Trump is not alone. For presidents, golf has always been political.
Donald Trump plays a round of golf after the opening of The Trump International Golf Links Course in Scotland in 2012.
Source: Ian MacNicol/Getty Images
Donald Trump plays a round of golf after the opening of The Trump International Golf Links Course in Scotland in 2012.
Source: Ian MacNicol/Getty Images

President Donald Trump — who embarked this weekend on a 17-day “working vacation” to his summer White House in Bedminster, New Jersey — loves golf.

He loves playing it. He loves watching it. He loves driving golf carts on the dang green.

But even though Trump may be the “golfer-in-chief,” he’s far from the first president to enjoy hitting the links. In fact, according to Golf Advisor, 15 other presidents, dating back to William Taft in the early 1900s, played the game — with varying degrees of ability, and varying degrees of visibility.

John F. Kennedy, Dwight Eisenhower and Gerald Ford were all regarded as strong golfers. Kennedy, for instance, nearly recorded a hole-in-one during a round at Cypress Point Golf Club a few days before the Democratic National Convention in 1960.

However, Kennedy — who had criticized Eisenhower’s frequent trips to the links — also famously downplayed his affinity for the game, concerned that it painted him as an out-of-touch elitist.

“If that ball had gone into that hole,” Kennedy said of his near hole-in-one to a playing partner, “in less than an hour the word would be out to the nation that another golfer was trying to get into the White House.”

President John F. Kennedy walks down the fairway of a Rhode Island golf course in 1963.
Source: AP

Golf has been a similarly contentious political symbol for other presidents.

George W. Bush — whose father is said to have been an above-average golfer — was frequently called out for taking golf trips, and once famously delivered tough remarks on terrorism to reporters from a tee box before telling them to “watch this drive.”

Source: YouTube

Bush would later come to the defense of another presidential golfer, Barack Obama, when his successor came under fire for his time spent on the course.

“I think he ought to play golf,” Bush said in 2013. “I know the pressures of the job, and to be able to get outside and play golf with some of your pals is important for the president. It does give you an outlet.”

One person who didn’t believe Obama should be getting outside and playing golf with his pals was Trump, who repeatedly criticized him for golfing amid “all of the problems and difficulties facing the U.S.”

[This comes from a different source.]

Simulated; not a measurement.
{"formula": "Sr3AuSn3", "space_group": "C2/m", "property": "orbital make-up of the electronic states", "method": {"name": "r²SCAN, with Löwdin's projections of the states", "program": "our DFT code", "known_error": "In our tests on 61 crystals, our DFT code and VASP agreed within 0.05 eV on a centre and 1 point on a share nine times in ten, but another choice of orbitals often changes a share by 10 to 60% of itself, and typically moves a centre by 0.1 eV, or by 0.3 for an early metal's d and 0.7 for a metal's p."}, "notes": ["Our DFT code projects the states on free atoms' orbitals, made orthogonal by Löwdin's method, and our own script averages over energy, so counts and shares are approximate.", "A shell's centre is the mean energy of the middle 80% of its filled states, over all its element's atoms, and its marks are the means around their 10% and 90% points. Its count includes its share of the bonds, so a formally empty shell has one too.", "Energies are from the Fermi level, and states are counted down to −12 eV, or −17 for Sn 5s and Sn 5p. A shell may have gaps between its marks, so its centre is a mean and needn't be a level. Weight in a distant band can pull a mark far out, and the centre too.", "Densities of states are of both spins, and are converged to about 5%, except beside narrow peaks and in dips. Those at the Fermi level are averaged over about 0.1 eV, so beside a steep edge they take in its tail.", "The rest of the states lies in shells that aren't named, such as most elements' outer s, or in no orbital, as between the atoms. Most metals' empty p shells aren't projected on, so their neighbours' counts and shares take in part of that weight.", "The empty d shell of Sr is projected on for the shares, and not for the counts.", "The d shell of Sr is wide enough to take in part of the neighbours' states, so its weight at the Fermi level can be too high.", "These states are calculated without spin–orbit coupling, which would split Au 5d and Sn 5p."], "values": {"filled_shells": {"Au 5d": {"electrons_per_atom": 9.7, "centre_eV": -4.53, "lower_mark_eV": -5.1, "upper_mark_eV": -3.7}, "Sn 5s": {"electrons_per_atom": 1.6, "centre_eV": -7.2, "lower_mark_eV": -8.8, "upper_mark_eV": -3.4}, "Sn 5p": {"electrons_per_atom": 3.6, "centre_eV": -1.91, "lower_mark_eV": -5.0, "upper_mark_eV": -0.5}}, "states_at_the_fermi_level_per_eV_per_atom": 0.28, "mean_states_per_eV_per_atom_in_ranges_from_the_fermi_level": {"−1.5 to 0 eV": 0.6, "−0.3 to 0 eV": 0.34, "0 to 0.3 eV": 0.22, "0 to 1.5 eV": 0.43}, "shares_at_the_fermi_level_percent": {"Sn 5p": 51, "Sr 4d": 36, "Au 5d": 4, "Sn 5s": 2, "the rest": 6}, "states_at_the_fermi_level_per_eV_per_atom_of_its_element": {"Sr 4d": 0.23, "Au 5d": 0.084, "Sn 5s": 0.015, "Sn 5p": 0.33}}, "structure": {"cell": {"a": 11.806, "b": 4.917, "c": 16.062, "beta": 110.65}, "sites": [["Sr", "4i", 0.0453, 0, 0.3858], ["Sr", "4i", 0.0975, 0, 0.9203], ["Sr", "4i", 0.2477, 0, 0.2343], ["Au", "4i", 0.2437, 0, 0.611], ["Sn", "4i", 0.3652, 0, 0.4614], ["Sn", "4i", 0.3867, 0, 0.9232], ["Sn", "4i", 0.4591, 0, 0.7655]], "relaxed_in": "r²SCAN", "starting_structure": "a calculated one from the Alexandria database"}, "ground_state": {"method": "r²SCAN", "program": "our DFT code", "energy_above_hull_meV_per_atom": 12, "magnetic_order": "none"}, "notes_on_the_results": {"notes": ["Within 1.5 eV of the Fermi level the density of states, per eV and atom and averaged over about 0.1 eV, is highest (0.86) at −0.95 eV. It stays above half of that from −1.83 to −0.53 eV, which reaches beyond those 1.5 eV. Within 1.5 eV of the Fermi level it is lowest (0.18) at +0.40 eV."]}, "run_times": {"this_property": ["Our DFT code, r²SCAN single point with density of states, 2 runs (14 atoms, 8×8×8 k-mesh, 15×15×15 k-mesh for the density of states): 3.8 to 5.5 min each on 16 vCPUs (AMD EPYC).", "Of these, the runs added for the analysis of the shells (methods run: r²SCAN) used 61 vCPU-minutes.", "Of these, the runs added for the analysis of the Fermi level (methods run: r²SCAN) used 88 vCPU-minutes.", "A calculation may also rest on runs that weren't added for it."]}}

“I love golf, but if I were in the White House, I don’t think I’d ever see Turnberry again,” Trump said on the campaign trail in 2016. “I don’t think I’d ever see many of the places that I have. I don’t ever think I’d see anything — I just wanna stay in the White House and work my ass off, make great deals, right?”

Of course, Trump has seen a lot of those places, playing almost twice as often as Obama during his short time as president and facing criticism for his frequent trips to the properties he owns.

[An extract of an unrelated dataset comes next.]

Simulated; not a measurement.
{"formula": "CdS", "space_group": "P6_3mc", "property": "the electronic and static permittivities, Born charges and optical vibrations at Γ", "method": {"name": "the dielectric response, starting from the crystal as relaxed in revPBE+D3", "program": "our DFT code", "run_in": "revPBE+D3", "as_run": ["Our DFT code calculated the response to a field and the vibrations at Γ by perturbation theory in revPBE+D3, for the relaxed crystal. The k-mesh may be coarse for the vibrations. It wasn't refined further, since a small error in their forces would change the static permittivity by under 4%."], "by_quantity": ["birefringence: revPBE+D3, of the electrons alone, at long wavelengths; in size", "refractive index: revPBE+D3, of the electrons alone, at long wavelengths"], "in_general": "Perturbation theory gives the electronic permittivity and, except in most magnets, the Born charges. Where it can't take the ground state's functional, another stands in. Harmonic vibrations give the ions' part. Against measurements, r²SCAN's electronic permittivity was typically 5% off (HSE06's 2%), at worst 31% high or 66% low, and the top frequency 3%. Across 120 crystals, r²SCAN's static permittivity was typically 4% off below 20, and 21% above. Our DFT code gives the electrons' response and force constants. A repeat uses VASP. Our own scripts take slopes where runs give only forces or Berry phases, impose symmetry and sum rules, find the modes, and apply Gonze and Lee's formulas.", "caveats": ["In our tests r²SCAN's ε∞ was 7% above measurement in GaAs, but 29% in Cu₂O, whose band edge has d states."]}, "notes": ["Our DFT code calculated the response to a field and the vibrations at Γ by perturbation theory in revPBE+D3, for the relaxed crystal. The k-mesh may be coarse for the vibrations. It wasn't refined further, since a small error in their forces would change the static permittivity by under 4%."], "caution": "Some of these results are doubtful; see the notes after them.", "structure": {"cell": {"a": 4.131, "c": 6.729}, "sites": [["Cd", "2b", "1/3", "2/3", 0], ["S", "2b", "1/3", "2/3", 0.3761]], "relaxed_in": "revPBE+D3", "starting_structure": "a measured one from the Crystallography Open Database"}, "values": {"electronic_permittivity": 5.82, "static_permittivity": 9.1, "refractive_index": 2.412, "birefringence": 0.02, "lowest_optical_vibration_at_Γ_in_cm⁻¹": 35, "highest_vibration_at_Γ_without_the_longitudinal_shift_in_cm⁻¹": 299, "highest_vibration_at_Γ_with_the_longitudinal_shift_in_cm⁻¹": 299}, "notes_on_the_results": {"notes": ["Electronic permittivity ε∞, with the ions held: 5.79 in the plane of a and b and 5.88 along c, with a mean of 5.82. Well below the gap and above the vibrations, the mean gives a refractive index of 2.412, and the birefringence is 0.020, with the higher index for a field along c. In revPBE+D3, whose gaps are usually too narrow, the least direct gap is only 1.36 eV, so the index and the figures that follow from it may be too large. In our tests r²SCAN's ε∞ was 7% above measurement in GaAs, but 29% in Cu₂O, whose band edge has d states.", "Born charges in e, as means over directions: Cd +2.15, S −2.15. For a shift and a field along c they are +2.21 and −2.21.", "Static permittivity, with the ions free and the cell held: 8.92 in the plane of a and b and 9.46 along c, with a mean of 9.10. Of the 3.28 that the ions add to the mean, 2.09 comes from the vibration at 239 cm⁻¹ (kinetic energy 78% S and 22% Cd) and 1.19 from that at 233 cm⁻¹ (78% S and 22% Cd). The polar vibrations' mean frequency, weighted by what each adds and taken over inverse squares, is 236 cm⁻¹.", "Optical vibrations at Γ, without the longitudinal shift, in cm⁻¹: 35 (×2), 135, 233*, 239* (×2), 253 (×2), 299. Those marked * are infrared-active. The lowest one's kinetic energy is 82% Cd and 18% S, and the highest one's 96% S. With the field that a long polar wave brings, the polar vibrations reach 296 cm⁻¹ at most, so the highest frequency is still the 299 of one that isn't polar."], "on_the_method": {"caveats": ["In revPBE+D3, whose gaps are usually too narrow, the least direct gap is only 1.36 eV, so the index and the figures that follow from it may be too large."]}}, "run_times": {"this_calculation": ["Our DFT code, revPBE+D3 DFPT Γ-point phonons, permittivity and Born charges with their ground state (4 atoms, 320 k-points, 1,568-point k-mesh for the field's response in a reduced basis): 81 s on 4 vCPUs (Intel Xeon)."]}}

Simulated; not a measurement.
{"formula": "BaCuSi2", "space_group": "Pmmn", "property": "optical response and colour of a metal", "method": {"name": "r²SCAN", "program": "dft", "known_error": "In our tests on 21 metals, its reflectance near 633 nm missed the measured one by 4 percentage points in the median, but by 19 to 28 in copper, TiN and AuAl₂, and in an earlier test by 38 in VN."}, "notes": ["The spectrum is that of independent particles, without local fields or spin–orbit coupling. The free electrons' damping isn't calculated, but taken as 0.1 eV. The transitions between bands are smeared by 0.1 eV, and their lifetimes, which would smooth peaks and dips, are left out.", "A reflectance is a flat surface's at normal incidence, and the colour is that of its mirror reflection in daylight. They and ε are means over polarisations. The film is free-standing and has that mean ε, and the sunlight is AM1.5G. The sphere is far smaller than the wavelength, and a value for a range is a mean over photon energy. The dip is the lowest clear local minimum from 390 to 750 nm, and its place is only rough.", "r²SCAN puts the filled d bands of Cu too high, so any transitions from them begin too low, in a true metal by some tenths of an eV.", "The lowest plasmon is taken as the first energy at which ε₁ rises through zero with an ε₂ under 2, or under 5 if that zero is sharp. The strongest peak of energy loss can lie far higher. Over 8 eV ε₁ often grazes zero, so the plasmon can be many eV wide, and another zero could have counted. Its energy hasn't been tested against measurement."], "structure": {"origin_choice": 2, "cell": {"a": 4.065, "b": 6.55, "c": 6.552}, "sites": [["Ba", "2a", 0.25, 0.25, 0.1238], ["Cu", "2b", 0.25, 0.75, 0.4203], ["Si", "4e", 0.25, 0.0598, 0.6365]], "relaxed_in": "r²SCAN", "starting_structure": "a calculated one from the Alexandria database"}, "values": {"unscreened_plasma_energy_of_free_electrons_eV": 3.69, "least_unscreened_plasma_energy_over_polarisations_eV": 0.84, "polarisation_of_plasmon_and_onset": "along a", "lowest_plasmon_eV": 12.0, "interband_onset_eV": null, "reflectance_percent": {"450 nm": 49, "550 nm": 47, "633 nm": 41, "650 nm": 40}, "permittivity_at_633_nm": {"ε1": 12, "ε2": 12}, "dip_in_reflectance": {"wavelength_nm": 670, "reflectance_percent": 40}, "interband_ε2": {"0.5 eV": 10, "0.75 eV": 8.4, "1 eV": 11, "1.25 eV": 14, "1.5 eV": 12, "2 eV": 12, "3 eV": 18, "5 eV": 6.7}, "colour_CIELAB": {"L*": 74, "a*": -4, "b*": -3, "C*": 5}, "sunlight_absorbed_by_an_opaque_piece_percent": 53, "daylight_through_a_10_nm_film_percent": 26, "width_of_hyperbolic_range_eV": 0.51, "absorption_of_a_small_sphere_in_water_um2_per_um3": {"400 to 700 nm": 10, "700 to 1350 nm": 5.7}, "mean_interband_ε2_from_800_to_2500_nm": 11}, "ground_state": {"method": "r²SCAN", "program": "dft", "energy_above_hull_meV_per_atom": 70, "magnetic_order": "none"}, "notes_on_the_results": {"notes": ["The free electrons' plasma energy is 3.69 eV (4.5 along a, 4.5 along b and 0.8 along c). The plasmon is given for light polarised along a, where the crystal conducts best. That polarisation's ε₁ first rises through zero at 0.95 eV, but with an ε₂ of 14 that is too damped to count as a plasmon. The lowest zero that is sharp, or has little loss, is the plasmon at 12.00 eV.", "Up to 8 eV, the mean ε₂ of the transitions between bands has local peaks of 14 at 1.2 eV and 19 at 2.4 eV. For light polarised along a, the ε₂ of the transitions between bands is already over 1 at 0.3 eV, the lowest energy that is looked at, so no onset is given. A clear window, in which it stays under 1 just above the plasmon, is looked for only where the plasmon lies under 5 eV.", "At 633 nm, depending on the polarisation, it reflects 43% along a, 41% along b and 39% along c, a contrast of 3 points by the unrounded values.", "Between 0.5 and 5 eV, a small sphere of it in water absorbs with its most prominent peak at 1.72 eV, where its cross-section for each volume is 7.5 μm² per μm³ and ε is 3.2 + 14i for the polarisation that absorbs most. By 5 eV that cross-section has risen further, to 83. The sphere's plasmon needs ε₁ near −3.5 and a small ε₂.", "From 0.3 eV, the lowest energy that is looked at, to 0.81 eV the crystal is hyperbolic: ε₁ is negative for one polarisation and positive for another, and in both larger in size than ε₂. The loss matters least at 0.56 eV, where ε is −52 + 19i along a, −40 + 27i along b and 13 + 3.6i along c. Its upper end is set by the negative ε₁, and just beyond it ε is −9.2 + 9.9i along a."]}, "run_times": {"this_property": ["r²SCAN single point with independent-particle optics (8 atoms, 350 k-points, 175-point k-mesh for the optics, 98 bands, k·p interpolation between the k-points): 36 s on 4 vCPUs (AMD EPYC)."]}}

In a revealing profile this week, Sports Illustrated reported that Trump told club members that he spends so much time at his properties because the White House is a “real dump.”

According to the profile, Trump — apparently an excellent golfer, but one who frequently cheats — “finds respite on the course and at his properties.”

“[Trump was] so relaxed, he was having so much fun,” Eric Trump told the magazine after his father left the U.S. Women’s Open at Bedminster in July. “It was nice for him to be outside of Washington, D.C.”